Yes, there were mornings in Bangkok where I graded papers on the hotel bathroom while my sister slept in, and one morning in particular that I had a Skype interview for a new school at 6 am Thailand time, and 6 pm Texas time (that was interesting). I also stayed in to get some major work done while my sister spent the day shopping in LA, got some questions answered by my supervisor in the Pattaya airport, and occasions where I passed up watching a TV show with our San Diego hosts to address some student issues. And, naturally, I continually check student emails on my phone during slower moments or car rides during the day.

But when I stop to think about it, the experiences and memories that can be gained from (almost) non-stop adventures during the day, far outweigh the negatives of having to work during short stints while traveling, the complications that inevitably happen, or of not taking the opportunity to travel at all.

Needless to say, I don’t feel like I’ve been working during the last 3 weeks. I certainly have been, but in different times zones, in different places, and around different people, my online obligations just feels like quiet downtime between adventures.

My intent here is not to make light of the responsibilities I have as an online instructor. I take my job very seriously, and as you would expect, I’m pretty much always on-call, checking emails and solving problems within 24 hours, even on the weekends.

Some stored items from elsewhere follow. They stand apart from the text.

crystal	system	theory	remark	result
glassy InGaZnO4	Ga atom (bonded to 4 O; 3.38 Å from the defect) at an O vacancy holding one H (charge +1; as H on metal; the missing O was bonded to 2 Ga and 1 Zn; nearest metals Zn at 2.2 Å, Ga at 2.2 Å, Ga at 2.4 Å, Zn at 2.8 Å and Ga at 3.2 Å)	LAK on r2SCAN geometries	such values missed their lab check; a learned potential made the glass	quadrupole interaction constant C_Q of the ⁷¹Ga nucleus -15.5 MHz
glassy Ga2O3	Ga atom (neighbours O at 1.92, 1.97, 1.97, 2.00, 2.01 and 2.12 Å; nearest metal Ga at 2.89 Å; 3.63 Å from the defect) at interstitial H (charge +1; as a hydroxyl; nearest metals Ga at 2.4 Å, Ga at 2.5 Å, Ga at 2.8 Å, Ga at 3.3 Å and Ga at 3.3 Å)	DFT-r2SCAN	such values missed their lab check; a learned potential made the glass; includes a lasting rearrangement of the glass	quadrupole interaction constant C_Q of the ⁷¹Ga nucleus -11.0 MHz; ηQ 0.55
a-In–Ga–Zn–O with cation ratio In:Ga:Zn = 1:3:2	Ga atom (bonded to 4 O; 3.54 Å from the defect) at interstitial H (charge -1; as a hydroxyl; nearest metals Ga at 2.4 Å, Zn at 2.6 Å, In at 3.0 Å, Ga at 3.1 Å and Zn at 3.3 Å)	DFT-r2SCAN	such values missed their lab check; a learned potential made the glass; metals trap two of the electrons, and in HSE06 such forms are almost never as stable as charge +1; includes a lasting rearrangement of the glass	quadrupole interaction constant C_Q of the ⁷¹Ga nucleus 12.5 MHz; ηQ 0.23
a-In–Ga–Zn–O with cation ratio In:Ga:Zn = 5:1:6	Ga atom (bonded to 4 O; 3.78 Å from the defect) at interstitial H (charge +1; as a hydroxyl; nearest metals Zn at 2.6 Å, Ga at 2.7 Å, Zn at 2.8 Å, Zn at 2.8 Å and In at 2.9 Å)	HSE06 on r2SCAN geometries	such values missed their lab check; a learned potential made the glass; the sign means little, as η is near 1	quadrupole interaction constant C_Q of the ⁷¹Ga nucleus 25.0 MHz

1. tetragonal ScTa2Sn4 (I4/mmm, #139): r2SCAN atomic volume 21.7 Å^3/atom
2. open-framework Si (Si24), +1.6% uniaxial strain along [001]: MS0 atomic volume 21.9 Å^3/atom; vs experiment: unstrained Si (Fd-3m): volume = 20.02 Å³/atom (diffraction)
3. cubic RuSi (Fm-3m, #225): PET-OMat-S (machine-learned potential) atomic volume 14.6 Å^3/atom
4. MgCdGe (F-43m), +2.25% uniaxial strain along [111]: r2SCAN atomic volume 22.3 Å^3/atom
5. rhombohedral In2Ga3As2Sb3 (R3m, #160): PBEsol atomic volume 28.5 Å^3/atom
6. triclinic C6H2Ga2Cl2O4 (P-1, #2), +0.8% uniaxial strain along [100]: rVV10 atomic volume 13.1 Å^3/atom
7. monoclinic TiSnS2Se2 (Cm, #8), -0.8% uniaxial strain along [010]: rev-vdW-DF2 atomic volume 23.3 Å^3/atom
8. tetragonal V2Ru (I4/mmm, #139): LDA atomic volume 12.7 Å^3/atom
9. orthorhombic Ge2SnSiO8 (Pmmm, #47), +1% uniaxial strain along [001]: MACE-MPA-0 (machine-learned potential) atomic volume 10.1 Å^3/atom
10. trigonal InCu5 (P-3m1, #164): r2SCAN atomic volume 13.6 Å^3/atom
11. cubic Ta6PtAl (Pm-3, #200): PBEsol atomic volume 17.0 Å^3/atom
12. montroydite (HgO) (Pnma), +1.5% uniaxial strain along [100]: rev-vdW-DF2 atomic volume 16.7 Å^3/atom; vs experiment: unstrained HgO (Pnma): volume = 16.07 Å³/atom (diffraction)
13. BiSb5Te9 (P3m1): BEEF-vdW atomic volume 35.3 Å^3/atom
14. Ni6AlTe2 (I4mm), +1.5% uniaxial strain along [001]: PET-OMat-S (machine-learned potential) atomic volume 14.6 Å^3/atom
15. orthorhombic Ta6MoW4Rh (Imm2, #44): HSE06 atomic volume 16.5 Å^3/atom
16. orthorhombic BaMg2LaFe (Imma, #74), C2/m order: PBEsol atomic volume 27.1 Å^3/atom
DFT results

Cd₄Te₃O₁₁(TeO₃) (P1̄), (001)-oriented surface | r2SCAN meta-GGA | ionization energy 6.05 eV
Li2CdGeS4 (Pmn21), (010) surface | r2SCAN meta-GGA | ionization energy 6.29 eV
(100) Al₂TeSe₄ surface (I4/m) | r2SCAN+rVV10 | ionization energy 6.09 eV
clinopyroxene ZnSiO3 (C2/c), (010) surface | r2SCAN+rVV10 | ionization energy 7.42 eV
(001) LiBeP surface (P4/nmm) | r2SCAN meta-GGA | ionization energy 3.22 eV
(001) AgHg₂GaSe₄ surface (I4̄2m) | r2SCAN+rVV10 | ionization energy 5.48 eV
(101) ordered Mg₀.₅Cd₀.₅Te₀.₂₅Se₀.₇₅ surface (C2) | r2SCAN meta-GGA | ionization energy 6.13 eV
(001) RaMn₂As₂ surface (I4/mmm), spin-unpolarized | r2SCAN meta-GGA | ionization energy 1.32 eV
(011̄2) rhombohedral FeF₃ surface | r2SCAN+U | ionization energy 9.60 eV
HgGaSbTe (R3m), (11-20) surface | r2SCAN meta-GGA | ionization energy 4.90 eV
AgCd2InS4 (Pmn21), (110) surface | r2SCAN meta-GGA | ionization energy 6.03 eV
(100) W₃I₇ surface (P2₁/c) | r2SCAN meta-GGA | ionization energy 6.32 eV
RbAu3Se2 (P-3m1), (0001) surface | r2SCAN+rVV10 | ionization energy 3.99 eV
(0001) FeGaTeO₆ surface (P3̄1c) | r2SCAN meta-GGA | ionization energy 8.65 eV
(001) BaPt₂P₃ surface (P2₁/c) | r2SCAN+rVV10 | ionization energy 3.90 eV
Ca3Al3N5 (P-1), (10-1) surface | r2SCAN meta-GGA | ionization energy 3.34 eV
(100) CuHgInTe₃ surface (C222₁) | r2SCAN+rVV10 | ionization energy 4.69 eV
ilmenite-type MnGeO3 (R-3), (0001) surface | r2SCAN+rVV10 | ionization energy 4.07 eV
(100) BiScO₄ surface (Cmmm) | r2SCAN meta-GGA | ionization energy 7.77 eV
(0001) RbMg(CO₃)F surface (P6̄2m) | r2SCAN meta-GGA | ionization energy 5.20 eV
(010) Li₂HgSiSe₄ surface (Pmn2₁) | r2SCAN+rVV10 | ionization energy 5.91 eV
(001) AlCrO₃ surface (P2₁/m) | r2SCAN+U+rVV10 | ionization energy 6.37 eV
(111) Y₃ScO₆ surface (Ia3̄) | r2SCAN meta-GGA | ionization energy 5.73 eV
SbAsSe3 (P21/c), (010) surface | r2SCAN+rVV10 | ionization energy 5.47 eV
Mg4HgSe5 (I-4m2), (001) surface | r2SCAN+rVV10 | ionization energy 6.49 eV
La₂O₂(O₂) (C2/m), (111̄)-oriented surface | r2SCAN meta-GGA | ionization energy 4.98 eV
(112̄3) Ti₈O₁₃ surface (R3̄) | r2SCAN+rVV10 | ionization energy 3.72 eV
(001) Sb₃O₄F surface (P2₁/c) | r2SCAN+rVV10 | ionization energy 4.22 eV
(100) Sr₄Sb₂Te surface (I4̄2d) | r2SCAN meta-GGA | ionization energy 3.87 eV
Sr2PbO4 (Pbam), (111) surface | r2SCAN meta-GGA | ionization energy 4.62 eV
(001) Li₈NbO₆ surface (P1̄) | r2SCAN+rVV10 | ionization energy 3.38 eV
(101̄1) BaTa₂O₆ surface (P3̄1m) | r2SCAN meta-GGA | ionization energy 7.26 eV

DFT results

Co$_{2}$Ni$_{2}$GeSi$_{3}$ in Pm, #6, (100) biaxial strain, ε = -3% by GFN1-xTB (tight binding) → volume 12.6 Å³ per atom
BiSbO$_{4}$ in P2$_{1}$/c, #14 by DFT (PBEsol) → mean electron effective mass 0.50 electron masses
Pb$_{2}$MgMoO$_{6}$ in I4/m, #87, (001) biaxial strain, ε = -3% by DFT (PBE) → hole mass (harmonic mean over directions) 0.446 m_e, energy relative to the unstrained cell 13.89 meV/atom, mean in-plane stress, positive in tension -5.730 GPa
Rb$_{2}$Mn$_{2}$Sb$_{2}$O$_{7}$ in Imm2, #44 by PBE+U → volume 22.8 Å³ per atom
TiTaNbCo$_{9}$ in P4mm, #99, (001) biaxial strain, ε = +0.8% by DFT (PBE) → density of states within about 0.4 eV of the Fermi level 1.119 states/eV per atom
Ge$_{2}$Pb$_{5}$C$_{5}$ in P3m1, #156 by DFT (PBE) → theoretical band gap 0.00 eV
TaTi$_{3}$Si$_{4}$ in Pmmm, #47 by DFT (PBEsol) → volume 14.6 Å³ per atom
MnFe$_{2}$PtCo$_{8}$ in Pmm2, #25 by PET-OMat-S (machine-learned potential) → lowest optical phonon at the zone centre (negative if imaginary) 89.37 cm⁻¹
ordered In0.25Ga0.25Al0.5N in P-6m2, at 4 GPa by DFT (LDA) → mean electron effective mass 0.19 electron masses
CdSnSSe in R3m, #160, with the lattice vectors of PbSnSSe by PBE0 → theoretical band gap 1.33 eV
TaWMo6 in Pm by DFT (PBEsol) → density of states within about 0.2 eV of the Fermi level 0.551 states/eV per atom
CdSnSTe in P3m1, #156 by PET-MAD-S 1.6 (machine-learned potential) → volume 34.6 Å³ per atom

molybdenum dioxydifluoride (space group P3̄) | r2SCAN meta-GGA | formation energy -2.4 eV per atom; vs experimental value: MoO2F2 (phase not stated): formation enthalpy -1200 kJ/mol (298 K)
beryllium arsenide (space group P4̄m2) | r2SCAN meta-GGA | formation energy -0.2 eV per atom
LiCuMn₅Te₈ (space group P3m1) | r2SCAN meta-GGA | formation energy -0.5 eV per atom
MnPtSi (space group F4̄3m) | r2SCAN meta-GGA | formation energy -0.6 eV per atom
Ge₉Si (space group Imm2) | r2SCAN meta-GGA | formation energy 0.0 eV per atom
SrPbHg₆Ti₈O₂₄ (space group R3̄) | r2SCAN meta-GGA | formation energy -2.3 eV per atom
NiGeTe (space group P213) | r2SCAN meta-GGA | formation energy -0.1 eV per atom
BaS₂O₆F₂ (space group P3̄m1) | r2SCAN meta-GGA | formation energy -2.1 eV per atom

Simulation summary

## GaB4N3As2 (space group No. 8)
r2SCAN+D3(BJ) results
mean distance between the gallium site and the 2 closest atoms: 1.923 Å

DFT results

Formula  Symmetry  Case  Method  Remark  Result  experiment
Ca$_2$HgF$_6$  #71  biaxial ε$_∥$ = -2.4%, (001) plane  DD-RSH-CAM  -  calculated minimum direct energy gap 8.519 eV  -
CaScGa  #129  -  PET-MAD-S 1.6 (machine-learned potential)  -  E$_{form}$ -0.5 eV per atom  -
monoclinic AsBr2Cd3Cl  Pm  with the lattice vectors of Cd3SbBr2Cl  PBEsol  -  lowest ω$_{opt}$(Γ) (< 0 if imaginary) 30.69 cm-1  -
Ta$_2$MoGa  #123  -  r2SCAN+SOC  -  calculated bandgap energy 0.0 eV  -
Pt2CuLi  Pmmm  -  PBEsol  -  lowest ω$_{opt}$(Γ) (< 0 if imaginary) 55.68 cm-1; electron-phonon mass enhancement parameter λ 0.385; 300 K electron mean free path 7.888 nm  -
In$_2$BiSbS$_6$  #31  -  r2SCAN+D3(BJ)-ATM  -  volume 24 Å³ per atom  -
SrGa$_2$Te$_4$  #66  -  HSE06  -  volume 34 Å³ per atom  volume = 32.54 Å³/atom (diffraction)
In$_2$NiCu  #123  -  LDA  -  calculated bandgap energy 0.0 eV  -
NbSe$_2$I$_2$  #12  -  PET-OMAD-S+D3(BJ) (machine-learned potential)  doubtful: it relaxed to a cell whose proportions differ from the given one's by over 8%  lowest ω$_{opt}$(Γ) (< 0 if imaginary) 55.62 cm-1  -
TiSnPtS$_6$  #146  biaxial ε$_∥$ = +2.4%, (0001) plane  HSE06+D3(BJ)  -  calculated bandgap energy 0.8 eV  -
C15 NbCr$_2$  #227  -  N12-SX  -  density of states within about 0.2 eV of the Fermi energy 0.533 states/eV per atom  -
NaLaHfSnO6  R3  -  SevenNet-l3i5 (machine-learned potential)  -  Debye characteristic temperature from elastic data 424.5 K  -
cadmium gallate spinel  -  -  GFN1-xTB (tight binding)  -  lowest ω$_{opt}$(Γ) (< 0 if imaginary) 72.86 cm-1  -
TlBiCl$_6$  #149  -  SevenNet-0+D3(BJ) (machine-learned potential)  without LO-TO splitting  highest-frequency Γ mode without LO–TO splitting 244 cm-1  -
IrPd$_3$In$_4$  #123  -  PBEsol  -  electrical resistivity at 300 K 13 μΩ-cm  -
Cu$_2$ZnGeTe$_4$  #121  -0.75% [100] uniaxial strain  HISS  -  volume 27 Å³ per atom  -
LiCu$_3$TiTe$_4$  #215  biaxial ε$_∥$ = +4.5%, (111) plane  PBEsol  -  lowest ω$_{opt}$(Γ) (< 0 if imaginary) 56.92 cm-1; mean electronic dielectric constant ε$_∞$ 9.600; mean long-wavelength refractive index 3.098  -
Li5Cd4  P-3m1  -  MACE-MPA-0 (machine-learned potential)  -  incompressibility 28 GPa  -
CsCu$_2$VS$_4$  #40  -  HSE06  -  E$_{form}$ -1.0 eV per atom  -
ordered Hf$_{0.25}$Ti$_{0.75}$P  #221  -  PBEsol  -  incompressibility 146 GPa  -
ordered Ba$_{0.5}$Ca$_{0.5}$Te  #194  -  PBEsol  -  lowest ω$_{opt}$(Γ) (< 0 if imaginary) 46.05 cm-1; direction-averaged lattice contribution to the thermal conductivity at room temperature 3.146 W/m·K; phonon thermal conductivity perpendicular to the c-axis at room temperature 2.947 W/m·K; lattice thermal conductivity in the c direction at room temperature 3.544 W/m·K; average lattice thermal conductivity of the isotopically pure crystal at room temperature 3.202 W/m·K  -
RuMo$_3$CN  #44  -  vdW-DF-cx  doubtful: it includes the strain energy of another functional's geometry  E$_{form}$ -0.2 eV per atom  -
TaNbCu3Al3  P4mm  +1.5% biaxial strain in the (001) plane  mBEEF  -  calculated bandgap energy 0.0 eV  -
Sc2ZnAl3  R-3m  -0.75% biaxial strain in the (0001) plane  r2SCAN  -  volume 17 Å³ per atom  -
| Crystal | Symmetry | Case | Functional | Calculated VBM–CBM gap [eV] | observed |
|---|---|---|---|---|---|
| BrCsI2Pb | P4/mmm, tetragonal | - | GW (G0W0 from PBE) | 1.98 | - |
| C5Ta4W | I4/m, tetragonal | +4.5% [001] uniaxial strain | LDA (VWN) | 0.00 | - |
| ordered Mg0.75Zn0.25O | C2/m, monoclinic | (001) plane strained biaxially by -3.6% | PBEsol | 3.51 | - |
| ordered Si0.5Ge0.5O2 | P2_1, monoclinic | (001) plane strained biaxially by -3% | HSE06 | 6.24 | - |
| Sr2ZrSnO6 | P4/mbm | - | HSE06@PBE | 4.63 | - |
| MgO2Sr | P4/mmm, tetragonal | - | PBEsol | 1.85 | - |
| CsI6RbSn2 | P4/mmm, tetragonal | - | HSE06@PBE | 0.78 | Cs0.5Rb0.5SnI3 (alloy, Pnma): band gap = 1.5 eV (film, photoluminescence peak) |
| B2NAs | Pmm2 | - | HSE06@PBE | 1.36 | - |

compound	space group	case	method	remark	result	experimental value
LiMgGaO3	Imm2	-	DFT-PBEsol	-	volume 9 Å³/atom	-
Ti2Ru2C3N	Cmmm, orthorhombic	in the unit cell of Ti2Nb2C3N	DFT (r2SCAN)	-	mean distance to the nearest neighbour 2.046 Å; mean distance from the Ru site to its 6 nearest neighbours 2.207 Å	-
FeNi2MgN	P4/mmm, tetragonal	-	MACE-MPA-0 (machine-learned potential)	-	highest zone-centre vibration of the computed cell 586.2 cm⁻¹	-
1T-NbSe2	-	+3.6% shear, axes [11-20] and [0001]	GFN1-xTB (tight binding)	-	lowest optical phonon at the zone centre (negative if imaginary) 103.8 cm⁻¹	-
Pt3Cd	P-6m2, hexagonal	-	DFT-PBEsol	-	volume 16 Å³/atom	-
RbCuS	I4/mmm, tetragonal	initial space group I-4m2	DFT-PBEsol	-	static dielectric constant 6	-
PbHfO3	R3m, rhombohedral	-	DFT-PBEsol	-	volume 14 Å³/atom	PbHfO3 (Pbam): volume 14.10 Å³/atom (100 K, diffraction)
Ca2SSe	P4/mmm, tetragonal	-	r2SCAN0	-	calculated band gap 4.2 eV	-
MgSe	R3m, rhombohedral	-	DFT (r2SCAN)	without LO-TO splitting	highest zone-center phonon frequency 329 cm-1	-
LaPdAs	F-43m	-	AM05	-	elastic constant C44 20.70 GPa; Poisson's ratio (Hill average) 0.370; longitudinal speed of sound in a polycrystal 4.102 km/s; transverse speed of sound in a polycrystal 1.865 km/s; elastic Debye temperature 219.1 K	-
Mg2Cd3S5	Imm2, orthorhombic	(100)-plane biaxial strain: -1%	hybrid DFT (HSE06)	-	calculated band gap 2.8 eV	-
RbLi2H3	Immm, orthorhombic	-	RPA@r2SCAN	-	formation energy -0.4 eV/atom	-
CaSn2Se3	Immm	-	DFT (r2SCAN)	-	calculated band gap 0.6 eV	-
Al4N3P	P-43m	+1.5% biaxial strain in the (001) plane	vdW-DF-cx	-	energy relative to the unstrained cell 3.404 meV/atom; mean in-plane stress, positive in tension 2.799 GPa	-
Ta2V2W3	R-3m	-	SevenNet-0 (machine-learned potential)	-	lowest optical phonon at the zone centre (negative if imaginary) 79.67 cm⁻¹	-
NaAlAsH	P63mc	on the lattice of NaAlPH	hybrid DFT (HSE06)	without LO-TO splitting	highest zone-center phonon frequency 1697 cm-1	-
Ru5Ir	P-62m, hexagonal	-	DFT (r2SCAN)	-	density 14.19 g/cm³; mean distance to the nearest neighbour 2.648 Å; lattice constant a 4.695 Å; lattice constant c 4.276 Å; mean distance from the Ir site to its 12 nearest neighbours 2.683 Å	-
LaAlTe2	Pm	-	hybrid DFT (HSE06)	-	volume 29 Å³/atom	-
MgZnCdSSe2	Cc, monoclinic	-	DFT-PBEsol	-	longitudinal speed of sound in a polycrystal 4.305 km/s; transverse speed of sound in a polycrystal 2.067 km/s; elastic Debye temperature 239.1 K	-
ZrTi2Pt3Si3	P3m1, trigonal	(0001)-plane biaxial strain: +1%	DFT (r2SCAN)	-	calculated band gap 1.1 eV	-
YPd2Al	P63/mmc	at 6 GPa	DFT-PBEsol	without LO-TO splitting	highest zone-center phonon frequency 316 cm-1	-
NbNiGe	I4/mmm, tetragonal	-	optB86b-vdW	-	formation energy -0.5 eV/atom	-
Ta2VAlN2	P4/nmm, tetragonal	-	WC	-	density of states within about 0.4 eV of the Fermi level 0.418 states/eV per atom	-
Sr4BrCl3I4	P1, triclinic	-	rVV10	-	mean distance from Cl to its 3 nearest neighbours 2.905 Å	-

But my job here feels different, fun, and exciting. It’s paying for my trip. My job is helping me to live my dreams, which is a goal most people have when working hard for their next paycheck, but don’t always achieve. My students are interested in what city I’m hitting next. It’s opened up new discussions in the classroom.

It’s better.

If you work from home, or have the opportunity to, use it to live life differently, even if it’s just for a little while. Work in order to live, not the other way around.

Most of us have dreams about chances like this, and every one of us can act on them if we’re willing to operate outside our comfort zone for a while. I promise, I’m not an exception to the rules everyone else follows, I just decided to do life differently this summer.

Take a look at your opportunities, and make some amazing things happen.